Abu Dhabi appoints Japan’s Inpex to manage offshore concession

Inpex’s secured a 10 per cent interest in the Lower Zakum field in February for $600m



Abu Dhabi National Oil Company (ADNOC) has appointed a subsidiary of Japan’s Inpex Corporation to manage its Lower Zakum offshore concession.

The agreement, signed during the second day of Japanese Prime Minister Shinzo Abe’s visit to the UAE, comes following Inpex’s securing of a 10 per cent interest in the field in February for $600m.

Read: Japan’s Inpex awarded Abu Dhabi offshore oil stake for $600m

“This agreement further strengthens the economic relationship between the UAE and Japan, which is founded on the established and mutually beneficial partnerships in the energy sector,” said ADNOC group CEO Sultan Al jabber.

Inpex’s JODCO Lower Zakum subsidiary will lead the development of the Lower Zakum field to achieve the concession objectives, build up and sustain production targets and achieve agreed recovery rates and cost optimiaation goals, ADNOC said.

“Inpex will devote its human and technical resources to achieving production targets, deploying enhanced oil recovery technology most suitable for Lower Zakum, reducing development and production costs and supporting transfer of technical knowledge,” said Inpex president and CEO Toshiaki Kitamura.

“And, as the only IOC partner participating in both the Lower and Upper Zakum oil fields, we will continue to seek synergies between the two oil fields.”

Inpex has been involved in Abu Dhabi’s oil and gas industry since 1973 through the ADMA concession.

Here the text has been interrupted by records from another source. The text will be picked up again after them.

Computed values

DFT-r2SCAN predicts that Li₂Cr₂O₇·2H₂O (C2/c, #15) has a CBM effective mass of 6.70 m_0.
DFT-r2SCAN predicts that Sc3Pd4Ag (R-3m) has an unscreened Drude plasma frequency ħω_p of 5.15 eV, a minimum principal-axis bare plasma energy ħω_p,min of 5.09 eV, a lowest plasmon excitation energy of 10.05 eV, a Q_LSP (−ε′/ε″) at 633 nm of 0.29, a solar absorptivity of the opaque material of 39 % and a T_vis of a 10 nm film of 48 %.
r2SCAN+rVV10 shifted to the HSE06 gap predicts that Fr1 Li1 Te2 Zn1 (I4̄m2, #119) has a refractive index in the long-wavelength limit of 2.41, an ε_inf of 5.80, a n at 589 nm of 2.62, a long-wavelength Δn of 0.053, a birefringence at a wavelength of 589 nm of 0.086 and an optical absorption edge at 1 μm⁻¹ (direct transitions only) of 2.38 eV.
r2SCAN+rVV10 gives Tl3LaSm2Te6 (C2/m) a density of states effective mass for electrons of 2.1 m_0, a conduction-band effective DOS at 300 K of 7.5e+19 per cm³, an energy offset of the second conduction band from the first of 0.11 eV, a hole effective mass of 0.25 m_0, a hole DOS mass m_dh of 0.24 m_0 and an effective density of states at the valence band edge at 300 K of 2.9e+18 per cm³.
DFT-r2SCAN predicts that Ti4GeN2 (Cmcm) has a bulk modulus B of 201 GPa.
r2SCAN+rVV10 predicts that Br5 Cl1 Cs2 Sn1 (I4mm, #107) has a density of states effective mass for electrons of 0.40 m_0, a conduction-band effective DOS at 300 K of 6.2e+18 per cm³, an energy offset of the second conduction band from the first of 3.98 eV, a hole effective mass of 1.4 m_0, a hole DOS mass m_dh of 2.9 m_0 and an effective density of states at the valence band edge at 300 K of 1.2e+20 per cm³.
DFT-r2SCAN predicts that Ga3 Ge1 La2 (P6̄m2, #187) has an atomic volume of 23.6 Å³/atom.
r2SCAN+rVV10 gives ordered MgTe₀.₈S₀.₂ (I4̄m2, #119) an elastic constant C11 of 66.2 GPa, an elastic constant C12 of 25.9 GPa, an elastic constant C13 of 36.5 GPa, an elastic constant C33 of 47.7 GPa, an elastic constant C44 of 19.6 GPa and an elastic constant C66 of 10.2 GPa.
DFT-r2SCAN predicts that Al2 Ni1 (I4/mcm, #140) has an atomic volume of 13.6 Å³/atom.
DFT-r2SCAN predicts that Cr2 Ga1 V6 (C2/m, #12) has a D(E_F) of 0.88 per eV per atom.
r2SCAN+rVV10 predicts that CsBeVSe3 (Cmcm) has a density of states effective mass for electrons of 3.3 m_0, a conduction-band effective DOS at 300 K of 1.5e+20 per cm³, a ΔE to next CB (same spin) of 0.97 eV, a hole effective mass of 1.0 m_0, a hole DOS mass m_dh of 2.0 m_0 and an effective density of states at the valence band edge at 300 K of 7.3e+19 per cm³.
DFT-r2SCAN gives Bi4Ti3O12 (Aea2) a bulk/shear modulus ratio of 1.97, a longitudinal wave velocity of 4.06 km/s, a shear sound velocity of 2.24 km/s, a Debye sound velocity v_D of 2.49 km/s, a Debye temp. of 315 K and a κ_min of 0.85 W m⁻¹ K⁻¹.
DFT-r2SCAN gives Ac1 In2 Mg2 (I4/mmm, #139) a D(E_F) of 0.32 per eV per atom.
DFT-r2SCAN gives Al2 Co2 Fe1 Hf2 Ir1 (P4̄m2, #115) a ⟨V_Bader⟩(Hf) of 12.4 Å^3, a ⟨V_Bader⟩(Fe) of 17.4 Å^3, a ⟨V_Bader⟩(Co) of 15.7 Å^3, a ⟨V_Bader⟩(Ir) of 25.1 Å^3 and a ⟨V_Bader⟩(Al) of 7.4 Å^3.
r2SCAN+rVV10 gives C12H6N2S4 (P21/c) a principal EFG component V_zz at the N site of -7.42 ×10²¹ V/m², an EFG asymmetry (N) of 0.23, an abs(C_Q) for N of 3.67 MHz and a maximum nitrogen nuclear quadrupole resonance (NQR) frequency of 2.96 MHz.
r2SCAN+rVV10 shifted to the HSE06 gap predicts that C₄H₃NO₃ (P2₁/c, #14) has a RI at 589 nm (vibration direction 12° from a) of 1.60, a refractive index n_b at 589 nm of 1.83 and a principal refractive index at 589 nm (axis inclined 26° to c) of 1.92.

The company also has a 12 per cent stake in ADNOC’s Upper Zakum concession and a 5 per cent stake in the ADCO onshore concession.

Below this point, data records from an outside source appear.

{"compound": "monoclinic nickel platinum silicide (NiPt3Si4)", "space_group": "#6", "system": "(100) plane strained biaxially by +1%", "method": "PBE", "density of states within about 0.2 eV of the Fermi level [states/eV per atom]": 0.294, "energy relative to the unstrained cell [meV/atom]": 2.581, "mean in-plane stress, positive in tension [GPa]": 2.802}
{"compound": "trigonal hafnium titanium aluminum carbide (Hf3TiAl2C2)", "space_group": "#156", "system": "(10-10) plane strained biaxially by -1.5%", "method": "r2SCAN", "density of states within about 0.2 eV of the Fermi level [states/eV per atom]": 0.299, "mean in-plane stress, positive in tension [GPa]": -5.342}
{"compound": "orthorhombic tungsten tantalum silicide (WTaSi2)", "space_group": "#26", "method": "LDA", "density of states within about 0.2 eV of the Fermi level [states/eV per atom]": 0.616}
{"compound": "orthorhombic intermetallic TiNbCu4", "space_group": "#38", "system": "(001) plane strained biaxially by +0.5%", "method": "r2SCAN", "density of states within about 0.2 eV of the Fermi level [states/eV per atom]": 0.534, "energy relative to the unstrained cell [meV/atom]": 0.261, "mean in-plane stress, positive in tension [GPa]": 0.936}
{"compound": "trigonal titanium disulphide (TiS2)", "space_group": "#164", "method": "r2SCAN", "density of states within about 0.2 eV of the Fermi level [states/eV per atom]": 0.101}
{"compound": "hexagonal hafnium osmium silicide (HfOsSi)", "space_group": "#189", "system": "-1.2% uniaxial strain parallel to [11-20]", "method": "r2SCAN", "remark": "doubtful: the average over energy may be far from the value at the Fermi level itself, and can even change the other way", "density of states within about 0.2 eV of the Fermi level [states/eV per atom]": 0.404}
{"compound": "Mn3SnC", "space_group": "Pm-3m", "system": "+1% biaxial strain in the (001) plane", "method": "PBE", "density of states within about 0.2 eV of the Fermi level [states/eV per atom]": 0.819, "spin polarisation near the Fermi level [%]": -34.15, "largest spin moment on one atom [μB]": 1.181, "energy relative to the unstrained cell [meV/atom]": 3.224, "mean in-plane stress, positive in tension [GPa]": 4.347, "experiment": "unstrained Mn3SnC (cubic antiperovskite, Pm-3m): ordered moment = 2.5 μB (for Mn, 6 K, neutron powder diffraction)"}
{"compound": "trigonal tin copper oxide (SnCu3O4)", "space_group": "#156", "method": "PBEsol", "density of states within about 0.2 eV of the Fermi level [states/eV per atom]": 0.877}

Under the February deal, the firm extended its stakes in the Satah and Umm Al Dalkh concessions for 25 years, maintaining a 40 per cent stake of the former and increasing its share in the latter from 12 per cent to 40 per cent, at a cost of $250m.

Lower Zakum is one of three new separate concessions that make up the former ADMA offshore concession, under a split designed to maximum commercial returns.

Other shareholders include China National Petroleum Corporation, an Indian consortium, led by ONGC Videsh, Italy’s ENI and France’s Total. ADNOC retains a 60 per cent stake in the field.

The UAE meets 25 per cent of Japan’s crude oil requirements and ADNOC said its was “keen to deepen its ties and partnerships with Japan’s energy and petrochemical sectors, particularly in the downstream”.

The state oil firm said it was also exploring opportunities to tap into Japan’s experience with artificial intelligence, big data and predictive analytics.